ScriptTiger commented 6 months ago

Detected language: ms (0.15) in first 30s of audio...

The language being detected and used is Malay, not Bengali. You will need to force it to use Bengali.

Try this line instead:

!python diarize_parallel.py --whisper-model large-v3 --language bn --batch_size 0 -a “$audioFile”

MHA11 commented 6 months ago

I started the process from the beginning again. Same thing except this time the Step 3 code result is way shorter. 23

ScriptTiger commented 6 months ago

@MHA11 Can you change the permissions on the audio file you linked so "anyone with the link" has "view" permissions?

MHA11 commented 6 months ago

Done.

ScriptTiger commented 6 months ago

Now idk anything about programming so please keep that in mind.
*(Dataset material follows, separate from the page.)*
{"formula": "am-InGaZnO4", "case": "In atom (neighbours O at 2.02, 2.05, 2.08, 2.32 and 2.33 Å; nearest metal Ga at 3.13 Å; 5.38 Å from the defect) at an O vacancy (charge +1; the missing O was bonded to 1 Ga and 2 Zn; nearest metals Zn at 1.8 Å, Zn at 2.6 Å, Ga at 3.5 Å, Zn at 3.6 Å and Zn at 3.6 Å)", "xc": "LAK on r2SCAN geometries", "remark": "not checked against measurements; a learned potential made the glass; it may ionize in a larger cell; the isotropic part lacks core polarization; this form is never the stable one in HSE06", "isotropic hyperfine parameter a for In-115 [MHz]": 34.0, "¹¹⁵In hyperfine coupling tensor principal component (smallest in magnitude) [MHz]": 33.4, "principal ¹¹⁵In hyperfine coupling constant of intermediate magnitude [MHz]": 33.5, "¹¹⁵In hyperfine coupling tensor principal component (largest in magnitude) [MHz]": 35.1}
{"formula": "amorphous phase of In-Ga-Zn-O with 3:1:1 cation stoichiometry", "case": "In atom (neighbours O at 2.05, 2.10, 2.15, 2.22 and 2.22 Å; nearest metal Ga at 3.15 Å; 4.66 Å from the defect) at an O vacancy (charge +1; the missing O was bonded to 4 In; nearest metals In at 2.1 Å, In at 2.2 Å, In at 2.5 Å, In at 2.6 Å and In at 3.6 Å)", "xc": "LAK on r2SCAN geometries", "remark": "not checked against measurements; a learned potential made the glass; the structure isn't a minimum in HSE06; the isotropic part lacks core polarization; this form is never the stable one in HSE06", "isotropic hyperfine parameter a for In-115 [MHz]": 117, "¹¹⁵In hyperfine coupling tensor principal component (smallest in magnitude) [MHz]": 111, "principal ¹¹⁵In hyperfine coupling constant of intermediate magnitude [MHz]": 111, "¹¹⁵In hyperfine coupling tensor principal component (largest in magnitude) [MHz]": 128}
{"formula": "amorphous phase of In-Ga-Zn-O with 2:1:1 cation stoichiometry", "case": "In atom (neighbours O at 2.13, 2.13, 2.17, 2.17 and 2.21 Å; nearest metal Ga at 3.00 Å; 2.38 Å from the defect) at an O vacancy (charge +1; the missing O was bonded to 2 In and 2 Zn; nearest metals Zn at 1.9 Å, Zn at 2.0 Å, In at 2.4 Å, In at 2.5 Å and Ga at 3.3 Å)", "xc": "LAK on r2SCAN geometries", "remark": "not checked against measurements; a learned potential made the glass; it may ionize in a larger cell; the isotropic part lacks core polarization; this form is never the stable one in HSE06", "isotropic hyperfine parameter a for In-115 [MHz]": 385, "¹¹⁵In hyperfine coupling tensor principal component (smallest in magnitude) [MHz]": 369, "principal ¹¹⁵In hyperfine coupling constant of intermediate magnitude [MHz]": 372, "¹¹⁵In hyperfine coupling tensor principal component (largest in magnitude) [MHz]": 414}
{"formula": "In-Zn-O in the amorphous phase (In:Zn at. ratio 1:1)", "case": "In atom (neighbours O at 2.07, 2.11, 2.12, 2.17 and 2.32 Å; nearest metal Zn at 3.05 Å; 4.99 Å from the defect) at an O vacancy (charge +1; the missing O was bonded to 2 In and 1 Zn; nearest metals In at 2.0 Å, Zn at 2.1 Å, In at 2.2 Å, In at 3.1 Å and In at 3.3 Å)", "xc": "LAK on r2SCAN geometries", "remark": "not checked against measurements; a learned potential made the glass; it may ionize in a larger cell; the isotropic part lacks core polarization; this form is never the stable one in HSE06", "isotropic hyperfine parameter a for In-115 [MHz]": 53.2, "¹¹⁵In hyperfine coupling tensor principal component (smallest in magnitude) [MHz]": 51.1, "principal ¹¹⁵In hyperfine coupling constant of intermediate magnitude [MHz]": 51.5, "¹¹⁵In hyperfine coupling tensor principal component (largest in magnitude) [MHz]": 57.0}
{"formula": "In-Ga-O in the amorphous phase (In:Ga at. ratio 1:5)", "case": "In atom (neighbours O at 2.13, 2.14, 2.14, 2.14, 2.21 and 2.33 Å; nearest metal Ga at 3.14 Å; 4.87 Å from the defect) at an O vacancy (charge +1; the missing O was bonded to 1 In and 2 Ga; nearest metals Ga at 1.7 Å, In at 1.9 Å, Ga at 2.3 Å, Ga at 3.2 Å and Ga at 3.4 Å)", "xc": "HSE06 on r2SCAN geometries", "remark": "not checked against measurements; a learned potential made the glass; this method's Ga and In couplings were 30 to 70% too small in two measured radicals; the isotropic part lacks core polarization; this form is never the stable one in HSE06", "isotropic hyperfine parameter a for In-115 [MHz]": 40.7, "¹¹⁵In hyperfine coupling tensor principal component (smallest in magnitude) [MHz]": 38.8, "principal ¹¹⁵In hyperfine coupling constant of intermediate magnitude [MHz]": 39.1, "¹¹⁵In hyperfine coupling tensor principal component (largest in magnitude) [MHz]": 44.3}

I’ve been at this for 2 days. On Reddit a kind gentleman recommended changing this line:

!python diarize_parallel.py --whisper-model large-v3 -a “$audioFile”

To this line:

!python diarize_parallel.py --whisper-model large-v3 --batch_size 0 -a “$audioFile”
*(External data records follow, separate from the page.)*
First-principles data

## Ba2Cr2F11Tl (I4/mmm, no. 139)
r2SCAN+U results
number of electrons in occupied 3d states per Cr atom: 3.9
occupied Cr 3d band centre relative to the VBM: -1.98 eV
number of electrons in occupied 2p states per F atom: 5.7
occupied F 2p band centre relative to the VBM: -3.47 eV

## GaMnO8Pa2 (C2/m, no. 12)
r2SCAN shifted to the HSE06 gap results
long-wavelength refractive index: 2.12
ε_inf: 4.49
RI at 589 nm: 2.18
birefringence Δn at long wavelengths: 0.176
Δn at 589 nm: 0.194
Abbe number: 27

## Cs2TiO(P2O7) (Pnma)
r2SCAN shifted to the HSE06 gap results
lowest photon energy with direct absorption coefficient α_dir ≥ 1 μm⁻¹: 5.70 eV
theoretical excess of the optical onset over the energy gap: 0.06 eV
lowest photon energy with direct absorption coefficient α_dir ≥ 10 μm⁻¹: 6.59 eV
direct contribution to the absorption coefficient at 589 nm: 0.00 per μm
ideal solar cell efficiency η (thickness L = 0.5 μm, direct absorption): 0.0 %

## LaYPdSe3 (P21/m)
r2SCAN results
mh* along b: 0.68 m_e
m* of holes at 5° from the a-axis: 1.8 m_e
valence-band hole effective mass at an angle of 5° to the reciprocal axis c*: 12 m_e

Task: estimate the r²SCAN with HSE06 band edges result for WSi₂ deposited on CdS(10-10) (remark: this method failed a lab check: a barrier's change between two contacts on one III–V crystal; this method failed a lab check: a barrier's change between two nitrides or other such compounds on Si or Ge).
Answer: electron barrier 0.203 eV and hole barrier 1.96 eV

Task: estimate the r²SCAN with HSE06 band edges result for Ni₂Si deposited on ZnS(110) (remark: this method failed a lab check: a barrier's change between two contacts on one III–V crystal; this method failed a lab check: a barrier's change between two nitrides or other such compounds on Si or Ge).
Answer: electron barrier 1.27 eV and hole barrier 2.09 eV

Task: estimate the r²SCAN with hybrid band edges result for amorphous Si2Ta2O9 on 4H-SiC (remark: a learned potential made the glass; this method failed a lab check: barrier for electrons).
Answer: electron barrier 1.04 eV

Q: What does r²SCAN+rVV10 with HSE06 band edges give for Re(0001) [P6₃/mmc] on a BiNbO₄(010) [Pnna] substrate (remark: this method failed a lab check: a barrier's change between two metals on one substrate)?
A: The electron barrier is 1.34 eV and the hole barrier is 2.80 eV.

Task: estimate the r²SCAN+rVV10 with HSE06 band edges result for Co(10-11) [P6₃/mmc] on an Al₄CO₄(110) [Cmc2₁] substrate (remark: this method failed a lab check: a barrier's change between two metals on one substrate).
Answer: electron barrier 2.44 eV and hole barrier 2.77 eV

Task: estimate the r²SCAN+rVV10 with HSE06 band edges result for Pd(111) in contact with SrO(001) (rock salt structure).
Answer: electron barrier 2.97 eV

Task: estimate the r²SCAN+rVV10 with HSE06 band edges result for TaP(101) [I4₁md] on a LuPO₄(100) [I4₁/amd] substrate (remark: this method failed a lab check: a barrier's change between two metals on one substrate).
Answer: electron barrier 3.54 eV and hole barrier 4.75 eV

Task: estimate the r²SCAN with HSE06 band edges result for Au deposited on Cd₂SeTe(001) (remark: this method failed a lab check: a barrier's change between two contacts on one III–V crystal; this method failed a lab check: a barrier's change between two nitrides or other such compounds on Si or Ge).
Answer: electron barrier 0.214 eV and hole barrier 0.883 eV

Q: What does r²SCAN+rVV10 with HSE06 band edges give for NbN(100) [Fm-3m] on a PbCl₂(001) [Pnma] substrate, lattice match 3 (remark: this method failed a lab check: a barrier's change between two metals on one substrate)?
A: The electron barrier is 0.586 eV and the hole barrier is 3.67 eV.

Q: What does r²SCAN+rVV10 with HSE06 band edges give for Al(111) [Fm-3m] on a LuNbO₄(22-1) [C2/c] substrate, lattice match 3 (remark: this method failed a lab check: a barrier's change between two metals on one substrate)?
A: The electron barrier is 0.690 eV and the hole barrier is 4.51 eV.

Q: What does r²SCAN+rVV10 with HSE06 band edges give for MgPd(110) [Pm-3m] on a SrSiO₃(11-1) [C2/c] substrate (remark: this method failed a lab check: a barrier's change between two metals on one substrate)?
A: The electron barrier is 1.58 eV and the hole barrier is 4.87 eV.

Q: What does r²SCAN+rVV10 with HSE06 band edges give for Fd-3m LaRu2(111) on P63/mmc MoS2(0001) (remark: this method failed a lab check: a barrier's change between two metals on one substrate)?
A: The electron barrier is 0.411 eV and the hole barrier is 1.04 eV.

Q: What does r²SCAN+rVV10 with HSE06 band edges give for Im-3m Na(111) on Pn-3m Cu2O(111) (remark: this method failed a lab check: a barrier's change between two metals on one substrate)?
A: The electron barrier is 0.420 eV and the hole barrier is 1.53 eV.

Q: What does r²SCAN+rVV10 with HSE06 band edges give for Im-3m Li(110) on P2/c ZnWO4(010) (remark: this method failed a lab check: a barrier's change between two metals on one substrate)?
A: The electron barrier is 0.350 eV and the hole barrier is 4.00 eV.

Task: estimate the r²SCAN+rVV10 with HSE06 band edges result for ZrRu(100) [Pm-3m] on a HfZrO₄(110) [P-1] [baddeleyite (110)] substrate, lattice match 3 (remark: this method failed a lab check: a barrier's change between two metals on one substrate).
Answer: electron barrier 0.687 eV and hole barrier 4.68 eV

Q: What does r²SCAN with hybrid band edges give for amorphous Hf0.8In0.2O1.9 on GaN (remark: a learned potential made the glass; this method failed a lab check: barrier for electrons)?
A: The electron barrier is 0.643 eV.

Q: What does r²SCAN+rVV10 with HSE06 band edges give for Cu(001) in contact with HfO₂(−111) (baddeleyite structure)?
A: The electron barrier is 1.94 eV.

Q: What does r²SCAN+rVV10 with HSE06 band edges give for PdCoO₂(0001) [R-3m] on a GeO₂(10-11) [P3₁21] substrate (remark: this method failed a lab check: a barrier's change between two metals on one substrate)?
A: The electron barrier is 1.08 eV and the hole barrier is 4.35 eV.

Q: What does r²SCAN+rVV10 with HSE06 band edges give for YGa₂(10-11) [P6/mmm] on a MgAs₄(101) [P4₁2₁2] substrate (remark: this method failed a lab check: a barrier's change between two metals on one substrate)?
A: The electron barrier is 0.659 eV and the hole barrier is 0.744 eV.

Task: estimate the r²SCAN with hybrid band edges result for an a-Ti₀.₅Zr₀.₅O₁.₄₅N₀.₃₆ gate dielectric on 4H-SiC (remark: a learned potential made the glass; this method failed a lab check: barrier for electrons).
Answer: electron barrier -0.423 eV

Q: What does r²SCAN with HSE06 band edges give for NiGe deposited on AlGaSb₂(001) (remark: this method failed a lab check: a barrier's change between two contacts on one III–V crystal; this method failed a lab check: a barrier's change between two nitrides or other such compounds on Si or Ge)?
A: The electron barrier is 0.462 eV and the hole barrier is 0.386 eV.

Task: estimate the r²SCAN+rVV10 with HSE06 band edges result for Fm-3m Pd(100) on I4/mmm Sr2ZnN2(001) (remark: this method failed a lab check: a barrier's change between two metals on one substrate).
Answer: electron barrier 0.970 eV and hole barrier 0.650 eV

Q: What does r²SCAN+rVV10 with HSE06 band edges give for Co(100) [Fm-3m] on an AlP(100) [F-43m] substrate (remark: this method failed a lab check: a barrier's change between two metals on one substrate)?
A: The electron barrier is 1.31 eV and the hole barrier is 0.955 eV.

Task: estimate the r²SCAN+rVV10 with HSE06 band edges result for Mg(0001) [P6₃/mmc] on a Mg₂Sn(111) [Fm-3m] substrate (remark: this method failed a lab check: a barrier's change between two metals on one substrate).
Answer: electron barrier 0.152 eV and hole barrier -0.111 eV

Task: estimate the r²SCAN+rVV10 with HSE06 band edges result for Mo(110) [Im-3m] on a SrMg₂Sb₂(0001) [P-3m1] substrate (remark: this method failed a lab check: a barrier's change between two metals on one substrate).
Answer: electron barrier 0.112 eV and hole barrier 1.18 eV

Task: estimate the r²SCAN+rVV10 with HSE06 band edges result for PdAs₂(100) [Pa-3] on a CaSe(100) [Fm-3m] substrate (remark: this method failed a lab check: a barrier's change between two metals on one substrate).
Answer: electron barrier 2.30 eV and hole barrier 0.547 eV

Task: estimate the r²SCAN+rVV10 with HSE06 band edges result for TaN(10-10) [P-6m2] on a ZrO₂(110) [P2₁/c] substrate (remark: this method failed a lab check: a barrier's change between two metals on one substrate).
Answer: electron barrier 1.56 eV and hole barrier 3.64 eV

Task: estimate the r²SCAN+rVV10 with HSE06 band edges result for Y(0001) in contact with CaF₂(110) (fluorite structure).
Answer: electron barrier 2.30 eV

Q: What does r²SCAN+rVV10 with HSE06 band edges give for VIr₃(100) [Pm-3m] on a FeAs₂(101) [Pnnm] substrate (remark: this method failed a lab check: a barrier's change between two metals on one substrate)?
A: The electron barrier is 0.578 eV and the hole barrier is 0.745 eV.

Q: What does r²SCAN+rVV10 with HSE06 band edges give for Pt(111) [Fm-3m] on a MoS₂(0001) [P6₃/mmc] substrate (remark: this method failed a lab check: a barrier's change between two metals on one substrate)?
A: The electron barrier is 0.836 eV and the hole barrier is 0.610 eV.
In experiments on Pt on MoS2, the Schottky barrier for electrons is 230 meV, or 0.23 eV (few-layer, n-type, at flatband voltage, approximate, temperature-dependent transistor measurements).

Task: estimate the r²SCAN+rVV10 with HSE06 band edges result for RuAl(110) in contact with ZrO₂(001) (tetragonal zirconia structure).
Answer: electron barrier 1.40 eV

Task: estimate the r²SCAN+rVV10 with HSE06 band edges result for PrMg(111) [Pm-3m] on a La₄Ti₃O₁₂(0001) [R-3] substrate (remark: this method failed a lab check: a barrier's change between two metals on one substrate; 4f levels left out).
Answer: electron barrier 0.305 eV and hole barrier 4.19 eV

@MHA11 My apologies, I didn't catch it before, but "--batchsize" should actually be "--batch-size", so a hyphen ("-") and not an underscore (""). Sorry about that. I just tested it and it works fine.

!python diarize_parallel.py --whisper-model large-v3 --language bn --batch-size 0 -a "$audioFile"

MHA11 commented 6 months ago

No need to apologize, thank you it finally worked! A few points:

The subtitles are not distributed like the other Whisper method. It shows 00:00:01,020 --> 00:08:36,370 and then just a wall of text.

The voice to text recognition is still bad. Not catching a certain sound is perfectly understandable but I feel like it's just making things up. A blue shirt man was never mentioned. Although everything is wrong it is in it's own disturbing way...coherent. Not that it made sense but that it was following a theme. In my last attempt using an enhanced file the conversation was so dark I felt I was reading a thriller novel.

After finishing the original file I did a 2nd attempt with a more 'clean' file. I removed as much extra noise as possible (pots and pans, hmms...etc) The result was mostly the same.

After that I went on Adobes Enhanced Speech software. You get an hour/day for free. The result of the enhancement was mediocre and the Whisper result was even worse.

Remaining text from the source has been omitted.